The latest Doom solves that problem. The chainsaw is treated with exactly as much reverence – hell an entire button is dedicated to its use (particularly noticeable when playing on console with a control pad). But, instead of just being a triumph of aggressive teenage posturing, it serves an incredibly important function in the game’s ecology. It’s a dual-function panic button and resupply closet.

When you tear an enemy to pieces with the chainsaw, the corpse will (through the miracle of video game logic) spew out a pile of ammo that would make an Arkansas gun show blush. The amount of ammo you receive is supposedly related to how big and scary the demon you kill is, but in practice that matters very little. Even bisecting a lowly Imp, the runtiest, saddest demon out there, will result in a bounty of ammo that will comfortably get you back in the fight. The chainsaw is limited by fuel (bigger monsters take more fuel to shred), but it is in such abundance that your buzzing buddy is always available when you need it.

But, the chainsaw is also a guaranteed one-hit kill on any enemy in the game (well, except for bosses). This makes it important, an escape hatch you can always look to when the chips are down. Even against the hardest foes, in the most ridiculous never-ending hordes of demons, the best place to be is always within spitting distance of the bastards – cracking open their spines to drink their health, tearing through their guts to reload your guns. A big nasty demon sauntering up while your out of ammo and on your last legs isn’t the end – it’s a great chance to rearm and keep fighting.

It occurs to me that I was wrong at the start of this article when I said that Doom (2016) is a better game than Doom (1993) because I use all the guns. That’s part of it, but not the whole story. Doom (2016) is the better game because it is closer to what Doom (1993) wanted to be.

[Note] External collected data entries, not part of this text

Machine-learning estimates for materials that may not exist (not first-principles results)

Cmce Bi2TeO6(010) on P21/c TaON(100) | ML-r²SCAN+rVV10 with HSE06 band edges | valence band offset ΔEv (positive if lower in TaON): -0.73 eV
SnSe (010) [Cmcm]/rhombohedral Al₂O₃ (112̄3) heterojunction | ML-r²SCAN+rVV10 with HSE06 band edges | valence band offset ΔEv (positive if lower in Al₂O₃): 3.19 eV
tetragonal SnO₂ (100)/monoclinic LaTaO₄ (100) heterojunction, lattice match 2 | ML-r²SCAN+rVV10 with HSE06 band edges | valence band offset ΔEv (positive if lower in LaTaO₄): -0.35 eV
Fm-3m KF(100) on P-3m1 Ge2As2Te5(0001) | ML-r²SCAN+rVV10 with HSE06 band edges | valence band offset ΔEv (positive if lower in Ge₂As₂Te₅): -3.26 eV
TiSi2-type RuAl₂ (001)/α-Nd₂S₃ (100) heterojunction | ML-r²SCAN+rVV10 with HSE06 band edges (remark: 4f levels left out) | valence band offset ΔEv (positive if lower in Nd₂S₃): 1.76 eV
orthorhombic YF₃ (101)/cubic C (100) heterojunction | ML-r²SCAN+rVV10 with HSE06 band edges | valence band offset ΔEv (positive if lower in C): -4.62 eV
half-Heusler LiZnP (110)/tetragonal TeO₂ (101) heterojunction | ML-r²SCAN+rVV10 with HSE06 band edges | valence band offset ΔEv (positive if lower in TeO₂): 2.63 eV
rhombohedral B₆P (0001)/zircon-type CaCrO₄ (110) heterojunction | ML-r²SCAN+rVV10 with HSE06 band edges | valence band offset ΔEv (positive if lower in CaCrO₄): 1.76 eV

Estimates, from a fitted model

Columns: ML-estimated fundamental gap [eV]; ML-estimated bulk modulus K [GPa]; ML-estimated formation energy [eV/atom]
In2Na2SiSe6 2.64, 23.0, -0.86
Li1.94Na0.06SiO3 7.86, 74, -2.85
CaMgGe0.1Si1.9O6 7.61, 113, -3.29
EuHgGeO4 2.73, 85, -2.08
Sm0.75Er0.25BrO 4.80, 50.0, -3.27
CdLi2GeSe4 2.20, 40.8, -0.86
Cr2K4Se11 1.22, 18.2, -0.75
Ga0.9989Mn0.0011N 3.34, 206, -0.74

Neural-network predictions for materials that may not exist

With ML-r2SCAN+rVV10 with HSE06 band edges, we obtain for the interface between Cd(0001) and antifluorite-structured Li₂O(111) an electron injection barrier of 4.7 eV. With ML-r2SCAN, we obtain for the orthorhombic Pb₇Ca(111) surface (Fdd2) a workfunction of 3.7 eV. With ML-r2SCAN, we obtain for tetragonal Ga₂RaO₄ (I-42d) an effective mass of a hole (m*_h) of 6 m₀. With ML-r2SCAN+rVV10 with HSE06 band edges, we obtain for a cubic Ge(100)/rhombohedral Y₆WO₁₂(10-11) stack a valence-band edge of Ge above that of Y₆WO₁₂ of 3.8 eV. With ML-r2SCAN with hybrid band edges, we obtain for the a-La₀.₆Ga₀.₄O₁.₅/1L MoS₂ interface (remark: a learned potential made the glass; this method failed a lab check) an electron tunneling barrier of 3.1 eV. Calculations on the GaP(110)–OsO₂ interface with ML-r2SCAN with HSE06 band edges (remark: this method failed a lab check) yield an electron injection barrier of 1.1 eV. Calculations on MgCr5S8 (I-4m2) with ML-HSE06 yield an estimated energy band gap of 0.6 eV. Calculations on the tetragonal Pd₂BaAs(118) surface (I4₁/amd) with ML-r2SCAN+rVV10 yield a surface energy σ of 0.9 J m⁻². Calculations on the a-SiO₂/a-HfO₂ heterostructure with a ternary oxide interlayer of 75 cation% Ce and 25 cation% Li with ML-r2SCAN (remark: a learned potential made the glass; this method failed a lab check; the HfO2 is largely crystalline) yield a ΔV_T of -0.61 V. With ML-HSE06, we obtain for the Si_Cd defect in tetragonal InCd₂AgSe₄ (I-42m) (remark: further charges may be stable) a transition level ε(0/-) measured from the VBM of 1.7 eV. Calculations on rhombohedral Sn₃MnLi₂O₈ (R-3m) with ML-HSE06 yield an estimated energy band gap of 2.3 eV. Calculations on rhombohedral Nb₃Ti₃Fe₂Ba₇NaO₂₄ (R3m) with ML-PBEsol+U yield an ε_∞ of 6.3. Calculations on the (010) surface of BaCaHgSbAs (Cmc21) (from the bulk band edges) with ML-HSE06 yield an E_vac − E_VBM of 2.8 eV. Calculations on the interface between Pd(111) and lithiophosphate-structured Li₃PO₄(110) with ML-r2SCAN+rVV10 (remark: this method failed a lab check) yield a work of separation of 0.7 J m⁻². With ML-r2SCAN, we obtain for Mg2TaON2 (P63/mmc) a modulus of rigidity of 151 GPa. Calculations on Te vacancy in FrLiAl4Sb2Te4 (P1) with ML-HSE06 (remark: further charges may be stable) yield a transition level ε(0/-) measured from the VBM of 1.5 eV.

Sr3CrF8 (Immm); ML-r2SCAN+U; Curie–Weiss temperature: 5 K
Cu2(SeO3)2(SeO4) (Cmc21); ML-r2SCAN+rVV10; equivalent Debye temperature for the first phonon frequency moment: 725 K
orthorhombic LaMg₂O₂(PO₄) (Pnma); ML-r²SCAN; intensity of the strongest IR band: 833 km/mol
tetragonal Sr₂Pt₃CuGa₄ (P4̄m2); ML-r²SCAN; energy of the lowest-lying plasmon: 12.6 eV
Tb2PAgC (P4/mmm); ML-r²SCAN; figure of merit ρλ along the optimal transport axis: 38.1 ×10⁻¹⁶ Ω m²
monoclinic Sr₃Cr₄Sb₃Ru₂ (C2); ML-r²SCAN; average interband ε₂ between 800 and 2500 nm: 18.7
orthorhombic MoIn₁₄Co (Pnnm); ML-r²SCAN; largest atom-resolved magnetic moment: 1.30 Bohr magnetons
orthorhombic V₅Au₆Ni (Immm); ML-r²SCAN; figure of merit ρλ along the optimal transport axis: 16.6 ×10⁻¹⁶ Ω m²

{"formula": "Ag3NiF8", "sg": "P1, triclinic", "xc": "ML-PBEsol+U", "largest thin-film piezoelectric coefficient e31,f [C m⁻²]": 0.18}
{"formula": "Ac4NS3Cl3", "sg": "P63mc", "xc": "ML-DFT (r2SCAN)", "largest thin-film piezoelectric coefficient e31,f [C m⁻²]": 0.25}
{"formula": "Na8Be3ZnSi4Se16", "sg": "I-4, tetragonal", "xc": "ML-DFT (r2SCAN)", "largest thin-film piezoelectric coefficient e31,f [C m⁻²]": 0.5}
{"formula": "KNiGdO6", "sg": "P312, trigonal", "xc": "ML-DFT (r2SCAN)", "largest thin-film piezoelectric coefficient e31,f [C m⁻²]": 0.4}
{"formula": "K2PtSe2", "sg": "Cmc21", "xc": "ML-DFT (r2SCAN)", "largest thin-film piezoelectric coefficient e31,f [C m⁻²]": 0.09}
{"formula": "Mg2SnAs2Se", "sg": "I-4m2, tetragonal", "xc": "ML-DFT (r2SCAN)", "largest thin-film piezoelectric coefficient e31,f [C m⁻²]": 0.10}
{"formula": "Sr2YBi3S8", "sg": "P1, triclinic", "xc": "ML-r²SCAN+rVV10 and r²SCAN", "largest thin-film piezoelectric coefficient e31,f [C m⁻²]": 0.9}
{"formula": "Mg2Ag2TeSeF2", "sg": "P4mm, tetragonal", "xc": "ML-DFT (r2SCAN)", "largest thin-film piezoelectric coefficient e31,f [C m⁻²]": 0.12}
{"formula": "SrSiPb6O9", "sg": "F-43m, cubic", "xc": "ML-DFT (r2SCAN)", "largest thin-film piezoelectric coefficient e31,f [C m⁻²]": 0.4}
{"formula": "Bi2TeO5", "sg": "P41", "xc": "ML-DFT (r2SCAN)", "largest thin-film piezoelectric coefficient e31,f [C m⁻²]": 0.6}
{"formula": "BeCdGe2As4", "sg": "I-4", "xc": "ML-DFT (r2SCAN)", "largest thin-film piezoelectric coefficient e31,f [C m⁻²]": 0.14}
{"formula": "C11H8FN3O", "sg": "Pc, monoclinic", "xc": "ML-r²SCAN+rVV10 and r²SCAN", "largest thin-film piezoelectric coefficient e31,f [C m⁻²]": 0.10}
{"formula": "ZnAl4Te7", "sg": "Pmn2_1, orthorhombic", "xc": "ML-r²SCAN+rVV10 and r²SCAN", "largest thin-film piezoelectric coefficient e31,f [C m⁻²]": 0.08}
{"formula": "Mg2BeSi2O7", "sg": "P-421m", "xc": "ML-DFT (r2SCAN)", "largest thin-film piezoelectric coefficient e31,f [C m⁻²]": 0.4}
{"formula": "AgNbTeO6", "sg": "Cc, monoclinic", "xc": "ML-r²SCAN and HSE06", "largest thin-film piezoelectric coefficient e31,f [C m⁻²]": 0.7}
{"formula": "MgTa3AlO10", "sg": "Pc", "xc": "ML-DFT (r2SCAN)", "largest thin-film piezoelectric coefficient e31,f [C m⁻²]": 1.4}
{"formula": "Mg2ZrF8", "sg": "I222, orthorhombic", "xc": "ML-r²SCAN and HSE06", "largest thin-film piezoelectric coefficient e31,f [C m⁻²]": 0.17}
{"formula": "Bi7Ta3S18", "sg": "P1", "xc": "ML-DFT (r2SCAN)", "largest thin-film piezoelectric coefficient e31,f [C m⁻²]": 0.9}
{"formula": "Sb3ScVS7", "sg": "P6_3, hexagonal", "xc": "ML-r²SCAN and HSE06", "largest thin-film piezoelectric coefficient e31,f [C m⁻²]": 0.5}
{"formula": "RbCd(NO2)3", "sg": "R3, rhombohedral", "xc": "ML-DFT (r2SCAN)", "largest thin-film piezoelectric coefficient e31,f [C m⁻²]": 0.20}
{"formula": "Hg3Ga2S6", "sg": "R3, rhombohedral", "xc": "ML-DFT (r2SCAN)", "largest thin-film piezoelectric coefficient e31,f [C m⁻²]": 0.5}
{"formula": "LuY15O24", "sg": "C2, monoclinic", "xc": "ML-DFT (r2SCAN)", "largest thin-film piezoelectric coefficient e31,f [C m⁻²]": 0.024}
{"formula": "Pr4NS3I3", "sg": "P6_3mc, hexagonal", "xc": "ML-DFT (r2SCAN)", "largest thin-film piezoelectric coefficient e31,f [C m⁻²]": 0.10}
{"formula": "MgZrIrAl", "sg": "F-43m, cubic", "xc": "ML-DFT (r2SCAN)", "largest thin-film piezoelectric coefficient e31,f [C m⁻²]": 0.8}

Bear in mind that ZnHg2O3 has an ML-estimated direct bandgap of 2.7 eV.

Output of a DFT surrogate for known or invented materials (not first-principles results).

1. TbMgIn [I4/mmm]: ML-DFT-r2SCAN rigidity modulus 38.0 GPa
2. LaBiSbI3 [Amm2]: ML-r2SCAN+rVV10 electron effective mass m* 0.28 m0
3. largely disordered Ir3Zr on amorphous Al2O3: ML-DFT-r2SCAN (remark: a learned potential made the glass; this method failed a lab check) Φm,eff 4.47 eV
4. Ga2Cu2HfTe4 [C222]: ML-r2SCAN+rVV10 electron effective mass m* 0.44 m0
5. Fd-3m LaRu2(100) on Fm-3m Au(111): ML-r2SCAN+rVV10 (remark: this method failed a lab check) interfacial work of separation 2.94 J m⁻²
6. Nd3SbSe3 [R3c]: ML-r2SCAN+D4 (remark: 4f levels left out) predicted band gap 0.70 eV
7. Sc3AlC3 [Pnma], (101) slab: ML-r2SCAN+D4 workfunction 3.15 eV
8. Sr2Ti7BiN2O15 [Pmm2]: ML-DFT-r2SCAN predicted band gap 0.06 eV
9. copper barium tin selenide (BaCu2SnSe4) [I222]: ML-r2SCAN+rVV10 electron effective mass m* 0.44 m0
10. Cd2GeS4 [I-42m], neutral vacant S site, S-rich chemical potentials: ML-DFT-r2SCAN E_f 2.07 eV
11. Zr6IrMg2 [P-62m]: ML-DFT-r2SCAN incompressibility 90 GPa
12. single-layer PdSe2 on a Mo(100) electrode: ML-r2SCAN+rVV10 unrelaxed W_sep 5.46 J m⁻²
13. single-layer WSSe (S side down) on a Ru(10-11) electrode: ML-r2SCAN+rVV10 unrelaxed W_sep 1.58 J m⁻²
14. amorphous Si58B29Y13 oxynitride with 13% N: ML-DFT-r2SCAN (remark: a learned potential made the glass) static k value 5.83
15. SrPdTl [Pnma], single Tl ↔ Pd site swap, charge: 0: ML-DFT-r2SCAN formation energy of a close antisite pair 0.96 eV
16. BaMgS2 [P21/c]: ML-GW (G0W0 from r2SCAN) predicted band gap 4.46 eV
17. CoNiPd4Mn3 [Amm2]: ML-DFT-PBEsol incompressibility 175 GPa
18. Cs2GaFeTe4 [C2], (100) slab: ML-DFT-r2SCAN surface energy per unit area 0.11 J m⁻²
19. neodymium diantimonide (NdSb2) [Cmce], single Nd ↔ Sb site swap, charge: 0: ML-r2SCAN+rVV10 formation energy of a close antisite pair 2.49 eV
20. cubic Ir(100)/cubic PtP2(100) Schottky contact: ML-r2SCAN+rVV10 with HSE06 band edges (remark: this method failed a lab check) electron barrier height 1.06 eV
21. LaSbS3 [P63mc]: ML-DFT-r2SCAN mh* 0.85 m0
22. TbV5Tc2Mo4 [P63/mmc], (10-10) slab: ML-DFT-r2SCAN workfunction 3.78 eV
23. Ba2Sb [Fm-3m]: ML-DFT-r2SCAN (remark: without LO-TO splitting) highest optical phonon frequency at Γ 105 cm-1
24. Al3Ti4 [R-3m], (0001) slab: ML-DFT-r2SCAN workfunction 4.18 eV
25. lithium aluminum selenide (LiAlSe2) [P-4m2]: ML-DFT-r2SCAN static dielectric constant ε0 7.0
26. SnSi2O6 [C2/c]: ML-DFT-r2SCAN (remark: without LO-TO splitting) highest optical phonon frequency at Γ 1112 cm-1
27. As21Ge4Se43Te32 glass: ML-r2SCAN+D3 (remark: a learned potential made the glass) energy of formation 0.02 eV atom⁻¹
28. orthorhombic ZnSb(100) covered by tetragonal AlInP2(100) [zincblende (110)]: ML-r2SCAN+rVV10 with HSE06 band edges ΔEv (AlInP2 relative to ZnSb) -0.98 eV
29. Ba(110) deposited on TiC(001) (rock salt structure): ML-r2SCAN+rVV10 (remark: this method failed a lab check) interfacial work of separation 1.36 J m⁻²
30. SbH4SnSb7 [P21]: ML-r2SCAN+rVV10 predicted band gap 0.63 eV
31. GaSi2LiF8 [P2/m], (001) slab: ML-DFT-r2SCAN ionization potential 6.50 eV
32. BaMgHgF6 [C2/c], (112) slab, from the bulk band edges: ML-r2SCAN+U ionization potential 7.83 eV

# Predictions of a model fitted to DFT for known or invented materials

When MgBe$_{8}$P$_{6}$ [P2/c] is calculated with ML-HSE06, the estimated least direct gap with spin-orbit coupling is 1.6 eV.
When TlCeCu2I8 [P-1] is calculated with ML-HSE06, the estimated least direct gap with spin-orbit coupling is 1.1 eV.
When IrP$_{3}$ [P$\bar{1}$] is calculated with ML-GW (G0W0 from r2SCAN), the estimated least direct gap with spin-orbit coupling is 1.5 eV.
We ran ML-r2SCAN on Rb$_{2}$PbCdF$_{6}$ [Fm$\bar{3}$m] and found that its estimated least direct gap with spin-orbit coupling is 4.6 eV.
We ran ML-r2SCAN+rVV10 on K$_{2}$TlAlTe$_{4}$ [I$\bar{4}$] and found that its estimated least direct gap with spin-orbit coupling is 1.0 eV.
When Tl$_{2}$LaS$_{4}$ [Pbca] is calculated with ML-r2SCAN+rVV10, the estimated least direct gap with spin-orbit coupling is 1.3 eV.
We ran ML-HSE06 on C$_{11}$H$_{8}$FNO [P$\bar{1}$] and found that its estimated least direct gap with spin-orbit coupling is 3.5 eV.
We ran ML-r2SCAN on Ag$_{3}$Cr(AsO$_{4}$)$_{2}$ [P3m1] and found that its estimated least direct gap with spin-orbit coupling is 1.3 eV.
{"formula": "AlₓGa₁₋ₓSb (x = 0.375)/In₀.₁₂₅Al₀.₈₇₅As₀.₁₂₅Sb₀.₈₇₅ interface on a (001) GaSb substrate", "xc": "ML-HSE06 + spin-orbit coupling", "remark": "this method failed a lab check", "E_v(Al₀.₃₇₅Ga₀.₆₂₅Sb) - E_v(In₀.₁₂₅Al₀.₈₇₅As₀.₁₂₅Sb₀.₈₇₅) [eV]": 0.27}
{"formula": "Hf–Zr–Mg–O glass (27.1 at.% Hf, 5.1 at.% Zr, 1.7 at.% Mg and 66.1 at.% O)", "xc": "ML-r2SCAN+rVV10", "remark": "a learned potential made the glass", "density [g/cm³]": 8.72}
{"formula": "F-43m ZnS(110) on P21/c Pb2O3(10-2)", "xc": "ML-r2SCAN+rVV10", "remark": "this method failed a lab check", "work of separation per unit area [J m-2]": 0.82}
{"formula": "orthorhombic Sr₂B₅O₉Br", "sg": "Pnn2", "xc": "ML-r²SCAN", "ΔH_f [eV/atom]": -2.83}
{"formula": "tetragonal InAs₄F₁₃", "sg": "I4̄", "xc": "ML-HSE06", "high-frequency dielectric constant": 2.43}
{"formula": "CaYPd2Ga", "sg": "Imm2", "xc": "ML-r²SCAN", "estimated band gap E_g [eV]": 0.00}
{"formula": "orthorhombic Cs₃PO₃F₂", "sg": "Fmm2", "xc": "ML-r²SCAN", "high-frequency dielectric constant": 2.37}
{"formula": "Nb2NiIr", "sg": "P4/mmm", "xc": "ML-r²SCAN", "plasma frequency ω_p [eV]": 6.71}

Machine-learning estimates for known or invented materials:

| crystal | symmetry | system | theory | result |
|---|---|---|---|---|
| tetragonal K2 Nb3 O10 Sr2 | I4/mmm | (001) facet | ML-r²SCAN | workfunction 1.77 eV |
| monoclinic B8 Ir4 Nb3 V5 | Pm | - | ML-PBEsol | shear modulus 168 GPa |
| rhombohedral Fe7 Mo2 Ti4 | R-3m | (01-18) facet | ML-r²SCAN | workfunction 4.01 eV |
| tetragonal Bi6 Ca3 Rh2 Se1 | I-42m | - | ML-r2SCAN+rVV10 | ΔEf -0.62 eV atom⁻¹ |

* GdAlO3 (C2/c), O migration by the vacancy mechanism, charge: -2, path: the easiest: ML-HSE06 on a learned potential's paths E_mig 0.6 eV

Within ML-r²SCAN, Sr4SiGa3 (Imm2) is found to have a longitudinal sound velocity of 4.1 km/s.
Within ML-r²SCAN, LaPtGe$_2$ (Cmcm) is found to have a longitudinal sound velocity of 4.2 km/s.
Within ML-r²SCAN, Sn$_3$Nb$_3$Bi$_2$ (I$\bar{4}$2m) is found to have a longitudinal sound velocity of 4.4 km/s.
Within ML-r²SCAN, Ir$_5$Cu$_6$ (Immm) is found to have a longitudinal sound velocity of 4.8 km/s.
Compound  Functional  Remark  CBO (GaAs0.5625P0.4375 relative to Al0.25Ga0.75P) [eV]
Al0.25Ga0.75P/GaAs0.5625P0.4375 on GaP(001)  ML-HSE06 + SOC  this method failed a lab check  0.14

A fitted model's guesses (not calculations):

ML-DFT-PBEsol predicts that Ba$_{3}$GeTe$_{2}$S$_{2}$ (Pnma, No. 62) has a magnetic moment of 0.000 μB/atom.
ML-r2SCAN+rVV10 gives SnGa$_{2}$O$_{3}$ (P$\bar{3}$m1, No. 164) a magnetic moment of 0.000 μB/atom.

Inset: Ho₂Sn₄N₆C; ML-estimated bulk modulus = 67 GPa. Inset: Ni₀.₅₄Mn₀.₄₆Cr₂O₄ (#227); ML-estimated bulk modulus = 190 GPa. Inset: GdPbW3BrO11; ML-estimated bulk modulus = 90 GPa. Inset: LaHS₂; ML-estimated bulk modulus = 46 GPa. Inset: LiO12; ML-estimated bulk modulus = 6.2 GPa.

Within ML-r2SCAN+rVV10, amorphous Si53B30Li17 oxide (remark: a learned potential made the glass) is found to have a density of 2.2 g/cm³. Within ML-HSE06 + spin-orbit coupling, the junction between InGaAs (In fraction 0.125) and In0.1875Al0.4375Ga0.375As0.8125P0.1875 (substrate: GaAs(001)) (remark: this method failed a lab check) is found to have an electron barrier from the first layer into the second of 0.4 eV.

| Formula | Space group | Method | ε2^inter(5 eV) |
|---|---|---|---|
| WBe₅ | F4̄3m | ML-r2SCAN | 9.6 |
| CaTi2Al20 | Fd-3m | ML-r2SCAN | 6.26 |
| ditantalum silicide | I4/mmm | ML-r2SCAN | 10.8 |
| SrCoIn₄Al | I4̄3m | ML-r2SCAN | 4.53 |
| YSc₅Te₈SeO₅ | P4/mmm | ML-r2SCAN | 6.32 |
| YMnFeGa | Pmmm | ML-r2SCAN | 7.36 |
| HfCuBi | Fdd2 | ML-r2SCAN+rVV10 | 11.2 |
| La₄BiO₂ | Cmcm | ML-r2SCAN | 6.43 |
| IrGaSn | F4̄3m | ML-r2SCAN | 7.55 |
| Ca4HfAg5 | P4/mmm | ML-r2SCAN | 3.79 |
| CaAgIn6 | P4/mmm | ML-r2SCAN | 2.64 |
| ScZr₂Sb₂ | P4/mbm | ML-r2SCAN | 10.8 |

ScO (Fm-3m), (111) surface by ML-r²SCAN → work function 3.92 eV
CaAgZn (20-1) (C2/m) by ML-r²SCAN+rVV10 → work function 2.86 eV
YGa2W (P-3m1), (0001) surface by ML-r²SCAN → work function 2.95 eV
SrPd₂Ag₃ (11-20) (P6/mmm) by ML-r²SCAN → work function 3.84 eV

Properties predicted by machine learning for materials that may not exist (not calculations):

When PbZr$_{2}$O$_{6}$ [P-31m] is calculated with ML-DFT-r2SCAN, the shear modulus is 74 GPa.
ML-r²SCAN with HSE06's shift gives amorphous Al0.7Si0.17La0.13OxNy (N/(N+O) = 0.12) (remark: a learned potential made the glass; this method failed a lab check) an estimated Tauc-plot optical bandgap of 5.61 eV.

ML-DFT-r2SCAN predicts that CdBeS2 [P-1] (at 300 K) has an isotopically pure lattice thermal conductivity of 5.6 W/m·K.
Within ML-r2SCAN, orthorhombic MnCuB (Cmcm) is found to have an interband ε2 (5 eV) of 8.29. Within ML-r2SCAN, Pd2Cu7Zn2Al (P2/m) is found to have an interband ε2 (5 eV) of 6.09. Within ML-r2SCAN, Mo3NiPtN (P213) is found to have an interband ε2 (5 eV) of 10.8. tetragonal Ba₄SrCa₂La₂Bi₅ (I4/mmm) was studied in ML-r2SCAN+rVV10, where its interband ε2 (5 eV) equals 6.87. Within ML-r2SCAN, Y3FeCo5Cu2Sn4 (R-3m) is found to have an interband ε2 (5 eV) of 8.44. Within ML-r2SCAN, Sr2Ta3Zn3SiAg (P-4) is found to have an interband ε2 (5 eV) of 6.03. tetragonal PbB₂Bi (P4/mmm) was studied in ML-r2SCAN, where its interband ε2 (5 eV) equals 6.17. Within ML-r2SCAN, orthorhombic SnSr₃ (Imm2) is found to have an interband ε2 (5 eV) of 3.03.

{"compound": "MgAg3Sn", "space_group": "R-3m", "method": "ML-r²SCAN+rVV10", "formation energy [eV per atom]": -0.02}
{"compound": "Cu7Si12N2O23", "space_group": "P21/c", "method": "ML-DFT-r2SCAN", "remark": "without LO-TO splitting", "highest zone-center phonon [cm⁻¹]": 1262}
{"compound": "Ga5P3Se3", "space_group": "Cc", "method": "ML-r²SCAN+rVV10", "formation energy [eV per atom]": -0.58}
{"compound": "Mg2BeCdSe4", "space_group": "I-42m", "system": "In on Cd's site", "method": "ML-DD-RSH-CAM", "remark": "further charges may be stable", "transition level above valence band (+1/0) [eV]": 3.28}
{"compound": "amorphous Se95Mg5 oxide", "method": "ML-DFT-HSE06", "remark": "a learned potential made the glass", "estimated gap with tail states [eV]": 4.19}
{"compound": "Li3MoF7", "space_group": "Cm", "method": "ML-DFT-HSE06", "estimated band gap [eV]": 3.03}
{"compound": "La2CuSbSe4S", "space_group": "Pnma", "method": "ML-DFT-r2SCAN", "electronic permittivity": 12.4}
{"compound": "Sr2SiO4", "space_group": "R3m", "method": "ML-r²SCAN+U", "electronic permittivity": 2.98}
{"compound": "Tl2ZnCl3F", "space_group": "Immm", "method": "ML-r²SCAN+U+rVV10", "electron effective mass [electron masses]": 0.46}
{"compound": "BaYZr4C6", "space_group": "Amm2", "method": "ML-DFT-PBEsol", "bulk modulus [GPa]": 140}
{"compound": "Mg3Ni3B4O12", "space_group": "Cc", "method": "an ML model of an optimally tuned hybrid with spin-orbit coupling", "estimated band gap [eV]": 6.40}
{"compound": "orthorhombic SrHfO3(010) with a cubic Fe(110) overlayer", "method": "ML-r²SCAN+rVV10 with HSE06 band edges", "remark": "this method failed a lab check", "electron barrier [eV]": 2.15}
{"compound": "Th3IrPt2", "space_group": "P4/mmm", "method": "ML-DFT-r2SCAN", "estimated band gap [eV]": 0.00}
{"compound": "Ni5Ir2Al5Si3", "space_group": "Pmm2", "method": "ML-DFT-r2SCAN", "estimated band gap [eV]": 0.00}
{"compound": "Sr4Nb4V2B2Se7O11", "space_group": "Pm", "method": "ML-r²SCAN+U", "hole mass [m_e]": 3.03}
{"compound": "RbCr(SO4)2", "space_group": "P-3", "method": "ML-DFT-HSE06", "estimated band gap [eV]": 5.02}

When I look back on the original Doom, I think about the classic PC box art. A portrait of damnation, all blood red and fire orange hues, a palpable threat to the sterile flight-sims and cartoon mascots it was shelved next to. The image of the Doomguy, standing on top of a craggy hellscape littered with demons, unloading hot lead into the mass even as they encircled him. I think of the opening riff of E1M1, a just-this-side of copyright infringing heavy metal anthem that still, STILL, gets my blood pumping. I think of the chainsaw, the BFG, the satanist trappings, and the brazenly defiant attitude of ID software, sneering at the congressmen and big-hatted church ladies who labeled the game a moral hazard. Chumps.

Then I remember playing the game. Carefully looking at the minimap for secrets. Cautiously moving forward, memorizing enemy placements, redoing areas to make sure I finished each room with as much, if not more, health and ammo than when I went it. A slow, steady campaign of optimization and completion.

The original Doom was great, I’m not trying to re-write history here. But, it wasn’t as great as it wanted to be. Like a young punk band still depending on one of their dads and his minivan to get them to their shows, it wasn’t the nightmare celebration of nihilism, violence, and catastrophe that it imagined itself to be when it closed its eyes.

It took 23 years, but using the same basic parts just re-wired and mixed differently, Doom (2016) finally delivered on those dark dreams. It finally found the sublime mania it was always chasing. Every fight in the latest Doom is a recreation of that original box art, of a man surrounded by demons on all sides insanely throwing himself further into the fray.

Saying Doom (2016) captures the spirit of the original isn’t enough. This isn’t mimicry, or imitation. This is finally giving voice to the idea of Doom. It’s the game you always wanted to play when you were playing Doom whether you knew it or not.